Hello all!
I'm Robert Kugler a 17-year-old German student.
In the past I took part in a variety of bug bounty programs. I helped
Mozilla,PayPal, AVAST Software and Microsoft (to name a few) by reporting
vulnerabilities.
Now I tried to participate in Yahoo's bug bounty program and sent them a
range of discovered open redirect vulnerabilities, because they especially
state they are eligible for a bounty. I took one of the last emails from
Yahoo to show you the problem. It's not a critical vulnerability like XSS
or RCE. Nevertheless the flaw will damage Yahoo's reputation if it's abused
by spammers, because the link seems to direct the user to Yahoo's
trustworthy site.
http://bugbounty.yahoo.com/
*The vulnerability:*
http://us.ard.yahoo.com/SIG=15n3q5c29/M=289534.11223993.11781333.10885343/D=he/S=18343859:FOOT2/Y=YAHOO/EXP=1274825933/L=YcSUjEKjqNAC2RCjS_sbeRbo0GpsAkv8MK0ACDlS/B=pFuES2KJiR0-/J=1274818733570885/K=FPiTgxmujdul0W5j.k5shQ/A=4808190/R=0/SIG=1136qnvkg/*http://www.google.com/
This link will redirect you to any site you want, phishing sites, exploit
kits etc..
*Now Yahoo's point of view:*
"Robert,
Thank you for your submission to Yahoo! We are aware of this functionality
on our site and it is working as designed. Please continue to send us
vulnerability reports!
Regards,
Yahoo Security Contact"
Designed for cybercriminals! This kind of vulnerability isn't new to
Yahoo...
"...According to E Hacking News, the cybercriminals have also leveraged a
similar vulnerability in a Yahoo domain to trick users into thinking that
the links point to a trusted website...." (07.06.2013)
http://news.softpedia.com/news/Open-Redirect-Flaw-in-CNN-Site-Abused-by-Spammers-50-Cent-Falls-for-It-359304.shtml
I hope this will change Yahoo's opinion!

Exercise aim ->
Using the message on Yahoo's bug bounty program, please answer these short questions, marking the answers the same way.
(a) How old is Robert Kugler?
(b) What type of vulnerability did he report to Yahoo?
(c) According to the reply signed "Yahoo Security Contact", how is the functionality working?

Information supplied ->
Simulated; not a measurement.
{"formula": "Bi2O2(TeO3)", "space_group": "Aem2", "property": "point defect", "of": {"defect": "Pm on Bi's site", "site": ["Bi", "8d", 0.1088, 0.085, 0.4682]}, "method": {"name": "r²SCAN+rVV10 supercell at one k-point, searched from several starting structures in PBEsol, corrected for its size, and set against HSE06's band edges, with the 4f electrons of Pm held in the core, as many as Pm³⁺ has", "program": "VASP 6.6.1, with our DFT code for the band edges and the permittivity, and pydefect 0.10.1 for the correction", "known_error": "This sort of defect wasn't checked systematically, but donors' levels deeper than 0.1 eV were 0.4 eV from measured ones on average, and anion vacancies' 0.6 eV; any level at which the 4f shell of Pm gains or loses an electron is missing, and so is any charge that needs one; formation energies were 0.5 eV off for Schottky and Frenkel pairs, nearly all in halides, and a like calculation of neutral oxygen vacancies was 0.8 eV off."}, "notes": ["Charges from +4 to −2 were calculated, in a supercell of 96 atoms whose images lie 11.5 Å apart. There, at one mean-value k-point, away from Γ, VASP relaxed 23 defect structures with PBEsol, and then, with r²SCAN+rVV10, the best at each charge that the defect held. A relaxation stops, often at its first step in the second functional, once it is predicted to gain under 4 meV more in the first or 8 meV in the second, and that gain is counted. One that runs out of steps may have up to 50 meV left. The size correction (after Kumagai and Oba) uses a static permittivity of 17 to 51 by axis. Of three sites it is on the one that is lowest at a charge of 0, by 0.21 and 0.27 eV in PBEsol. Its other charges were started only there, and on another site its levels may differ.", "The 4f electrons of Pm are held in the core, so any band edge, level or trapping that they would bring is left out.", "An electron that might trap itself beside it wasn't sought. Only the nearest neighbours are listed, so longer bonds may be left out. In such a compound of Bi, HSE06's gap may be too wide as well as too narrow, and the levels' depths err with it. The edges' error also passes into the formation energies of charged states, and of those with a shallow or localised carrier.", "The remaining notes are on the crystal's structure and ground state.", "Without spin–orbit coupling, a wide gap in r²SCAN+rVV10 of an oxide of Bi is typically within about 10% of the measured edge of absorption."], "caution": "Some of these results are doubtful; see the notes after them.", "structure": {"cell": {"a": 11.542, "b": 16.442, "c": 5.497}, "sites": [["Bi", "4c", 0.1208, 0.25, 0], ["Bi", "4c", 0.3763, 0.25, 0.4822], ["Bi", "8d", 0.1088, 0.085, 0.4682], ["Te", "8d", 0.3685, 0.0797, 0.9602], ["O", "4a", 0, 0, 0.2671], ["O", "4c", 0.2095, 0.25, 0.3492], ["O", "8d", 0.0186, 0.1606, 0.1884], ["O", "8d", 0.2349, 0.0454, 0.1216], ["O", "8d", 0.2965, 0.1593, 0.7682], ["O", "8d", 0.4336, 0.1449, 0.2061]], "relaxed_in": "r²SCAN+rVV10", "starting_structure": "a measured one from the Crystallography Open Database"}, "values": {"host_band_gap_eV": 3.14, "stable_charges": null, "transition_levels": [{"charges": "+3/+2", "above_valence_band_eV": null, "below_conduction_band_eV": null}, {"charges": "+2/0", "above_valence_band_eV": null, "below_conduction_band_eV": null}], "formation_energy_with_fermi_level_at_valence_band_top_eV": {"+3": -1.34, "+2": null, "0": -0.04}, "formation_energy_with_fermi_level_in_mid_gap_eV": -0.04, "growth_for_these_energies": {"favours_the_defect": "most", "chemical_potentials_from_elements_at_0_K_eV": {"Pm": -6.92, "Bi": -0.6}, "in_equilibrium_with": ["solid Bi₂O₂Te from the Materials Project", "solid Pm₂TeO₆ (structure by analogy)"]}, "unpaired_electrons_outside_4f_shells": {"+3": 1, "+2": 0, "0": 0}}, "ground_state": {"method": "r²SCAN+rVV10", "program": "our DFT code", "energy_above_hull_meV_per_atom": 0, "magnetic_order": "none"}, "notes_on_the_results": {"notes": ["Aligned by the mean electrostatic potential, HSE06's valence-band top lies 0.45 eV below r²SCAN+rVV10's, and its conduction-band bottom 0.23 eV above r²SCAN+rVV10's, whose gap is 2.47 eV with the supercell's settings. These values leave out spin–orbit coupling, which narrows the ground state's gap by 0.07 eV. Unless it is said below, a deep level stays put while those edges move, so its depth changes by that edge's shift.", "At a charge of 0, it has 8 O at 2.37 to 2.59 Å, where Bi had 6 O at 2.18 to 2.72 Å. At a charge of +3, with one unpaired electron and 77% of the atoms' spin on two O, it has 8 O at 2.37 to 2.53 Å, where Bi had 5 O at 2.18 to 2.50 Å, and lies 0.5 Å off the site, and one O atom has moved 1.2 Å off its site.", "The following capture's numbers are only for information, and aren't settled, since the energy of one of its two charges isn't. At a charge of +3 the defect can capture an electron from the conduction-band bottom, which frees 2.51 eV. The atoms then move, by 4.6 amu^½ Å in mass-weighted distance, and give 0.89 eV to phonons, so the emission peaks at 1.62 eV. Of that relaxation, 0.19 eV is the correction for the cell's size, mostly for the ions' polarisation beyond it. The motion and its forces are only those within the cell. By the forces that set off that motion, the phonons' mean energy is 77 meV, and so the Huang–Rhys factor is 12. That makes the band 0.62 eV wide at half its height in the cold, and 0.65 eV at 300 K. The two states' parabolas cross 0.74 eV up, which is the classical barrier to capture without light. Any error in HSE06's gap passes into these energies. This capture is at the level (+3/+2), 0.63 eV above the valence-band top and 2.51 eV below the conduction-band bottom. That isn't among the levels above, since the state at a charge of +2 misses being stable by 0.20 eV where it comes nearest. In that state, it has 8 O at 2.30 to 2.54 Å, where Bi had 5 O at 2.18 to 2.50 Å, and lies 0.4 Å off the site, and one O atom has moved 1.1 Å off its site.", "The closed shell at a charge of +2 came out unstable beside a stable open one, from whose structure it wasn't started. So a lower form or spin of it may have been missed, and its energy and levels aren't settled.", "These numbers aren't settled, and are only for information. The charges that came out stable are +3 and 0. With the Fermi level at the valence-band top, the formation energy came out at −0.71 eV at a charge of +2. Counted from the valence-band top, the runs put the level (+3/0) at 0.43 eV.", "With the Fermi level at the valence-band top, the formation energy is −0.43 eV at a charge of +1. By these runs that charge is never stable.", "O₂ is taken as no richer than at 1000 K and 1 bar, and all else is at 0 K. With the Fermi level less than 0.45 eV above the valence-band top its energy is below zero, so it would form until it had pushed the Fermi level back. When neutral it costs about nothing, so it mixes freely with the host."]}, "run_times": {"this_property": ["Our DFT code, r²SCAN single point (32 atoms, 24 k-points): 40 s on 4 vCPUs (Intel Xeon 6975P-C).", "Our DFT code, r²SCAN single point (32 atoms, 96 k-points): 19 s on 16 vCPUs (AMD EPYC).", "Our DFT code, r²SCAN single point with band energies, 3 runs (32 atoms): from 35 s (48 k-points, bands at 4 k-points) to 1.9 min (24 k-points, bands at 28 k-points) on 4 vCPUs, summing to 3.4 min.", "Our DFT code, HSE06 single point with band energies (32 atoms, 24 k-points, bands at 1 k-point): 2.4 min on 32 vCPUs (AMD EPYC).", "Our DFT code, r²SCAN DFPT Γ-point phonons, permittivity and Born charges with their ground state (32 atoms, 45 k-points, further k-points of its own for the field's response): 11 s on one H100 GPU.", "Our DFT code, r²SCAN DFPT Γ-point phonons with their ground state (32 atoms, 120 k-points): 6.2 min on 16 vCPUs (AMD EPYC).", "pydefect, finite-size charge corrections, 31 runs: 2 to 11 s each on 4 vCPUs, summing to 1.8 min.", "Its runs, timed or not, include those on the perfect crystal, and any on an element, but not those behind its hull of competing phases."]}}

Answer section ->
(a) 17 years old.
(b) Open redirect vulnerabilities.
(c) It is working as designed.